Zsófia Keresztes at Elijah Wheat Showroom / New York

Artist: Zsófia Keresztes
Glossy
Inviolability

February 29-April 12, 2020 
Venue: Elijah Wheat Showroom, New
York, US


Photography: Philip
Hinge/ Dávid Biró
We ride a wave of compassion, yet is it all a pretense,
merely the facade of empathy? How do we prove that we actually care? Keresztes’
work challenges the viewer to go beyond the enjoyment of the aesthetic to a
frank interrogation of the challenging symbolism within the beautiful
structures.
Here are works which nod towards the idea of an abandoned
spider web, of teardrops joined in a “network”. The tears, Keresztes has
suggested, represent social media and its predatory claims on our sadness – and
the sadness of others. Using a pastel palette of tiles, Keresztes’ formidable
technique creates a mosaic which becomes an actual web of tears, linked to the
habits we form of searching to assuage our feelings of self-pity, our
projections, our need for others to notice and see us.

(EXPLORE THE MATERIAL)
1/ Using the text on the Zsófia Keresztes exhibition, answer these questions briefly.
(a) On what dates did the exhibition start and end?
(b) What does Keresztes suggest that the tears represent?
(c) What kind of palette do the tiles have?
2/ List the full names of everyone credited as artist or for photography in the text on the Zsófia Keresztes exhibition.

(DATA FOR ANALYSIS)
Relaxed structures: In2Ge

In In2Ge, every Ge atom was replaced by Si, Sn or Bi. Each began in the structure of In2Ge, and the atoms and the lattice relaxed within its symmetry.

In2Ge (Fm-3m), relaxed in WC (GPAW):
{"group": "Fm-3m", "cell": {"a": 6.763}, "sites": [["Ge", "4a", 0, 0, 0], ["In", "8c", 0.25, 0.25, 0.25]]}

In2Ge (Fm-3m), relaxed in SCAN (VASP):
{"group": "Fm-3m", "cell": {"a": 6.794}, "sites": [["Ge", "4a", 0, 0, 0], ["In", "8c", 0.25, 0.25, 0.25]]}

In2Ge (Fm-3m), relaxed in vdW-DF-cx (SIESTA):
{"group": "Fm-3m", "cell": {"a": 6.861}, "sites": [["Ge", "4a", 0, 0, 0], ["In", "8c", 0.25, 0.25, 0.25]]}

In2Si (Fm-3m), relaxed in PBEsol (VASP):
{"group": "Fm-3m", "cell": {"a": 6.656}, "sites": [["In", "8c", 0.25, 0.25, 0.25], ["Si", "4a", 0, 0, 0]]}

In2Si (Fm-3m), relaxed in WC (GPAW):
{"group": "Fm-3m", "cell": {"a": 6.647}, "sites": [["In", "8c", 0.25, 0.25, 0.25], ["Si", "4a", 0, 0, 0]]}

In2Si (Fm-3m), relaxed in SCAN (VASP):
{"group": "Fm-3m", "cell": {"a": 6.693}, "sites": [["In", "8c", 0.25, 0.25, 0.25], ["Si", "4a", 0, 0, 0]]}

In2Si (Fm-3m), relaxed in vdW-DF-cx (SIESTA):
{"group": "Fm-3m", "cell": {"a": 6.73}, "sites": [["In", "8c", 0.25, 0.25, 0.25], ["Si", "4a", 0, 0, 0]]}

In2Sn (Fm-3m), relaxed in SCAN (VASP):
{"group": "Fm-3m", "cell": {"a": 7.139}, "sites": [["In", "8c", 0.25, 0.25, 0.25], ["Sn", "4a", 0, 0, 0]]}

In2Sn (Fm-3m), relaxed in vdW-DF-cx (SIESTA):
{"group": "Fm-3m", "cell": {"a": 7.186}, "sites": [["In", "8c", 0.25, 0.25, 0.25], ["Sn", "4a", 0, 0, 0]]}

In2Bi (Fm-3m), relaxed in r2SCAN (VASP):
{"group": "Fm-3m", "cell": {"a": 7.46}, "sites": [["Bi", "4a", 0, 0, 0], ["In", "8c", 0.25, 0.25, 0.25]]}

In2Bi (Fm-3m), relaxed in SCAN (VASP):
{"group": "Fm-3m", "cell": {"a": 7.419}, "sites": [["Bi", "4a", 0, 0, 0], ["In", "8c", 0.25, 0.25, 0.25]]}

In2Bi (Fm-3m), relaxed in vdW-DF-cx (SIESTA):
{"group": "Fm-3m", "cell": {"a": 7.46}, "sites": [["Bi", "4a", 0, 0, 0], ["In", "8c", 0.25, 0.25, 0.25]]}

In2Sn (Fm-3m), held on the lattice of In2Ge, relaxed in r2SCAN (VASP):
{"group": "Fm-3m", "cell": {"a": 6.828}, "sites": [["In", "8c", 0.25, 0.25, 0.25], ["Sn", "4a", 0, 0, 0]]}

In2Sn (Fm-3m), held on the lattice of In2Ge, relaxed in PBEsol (VASP):
{"group": "Fm-3m", "cell": {"a": 6.774}, "sites": [["In", "8c", 0.25, 0.25, 0.25], ["Sn", "4a", 0, 0, 0]]}

In2Sn (Fm-3m), held on the lattice of In2Ge, relaxed in SCAN (VASP):
{"group": "Fm-3m", "cell": {"a": 6.794}, "sites": [["In", "8c", 0.25, 0.25, 0.25], ["Sn", "4a", 0, 0, 0]]}

In2Sn (Fm-3m), held on the lattice of In2Ge, relaxed in vdW-DF-cx (SIESTA):
{"group": "Fm-3m", "cell": {"a": 6.861}, "sites": [["In", "8c", 0.25, 0.25, 0.25], ["Sn", "4a", 0, 0, 0]]}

(SOLUTIONS)
1/
(a) It started on February 29, 2020, and ended on April 12, 2020.
(b) They represent social media and its predatory claims on our sadness and the sadness of others.
(c) The tiles have a pastel palette.

2/
- Zsófia Keresztes
- Philip Hinge
- Dávid Biró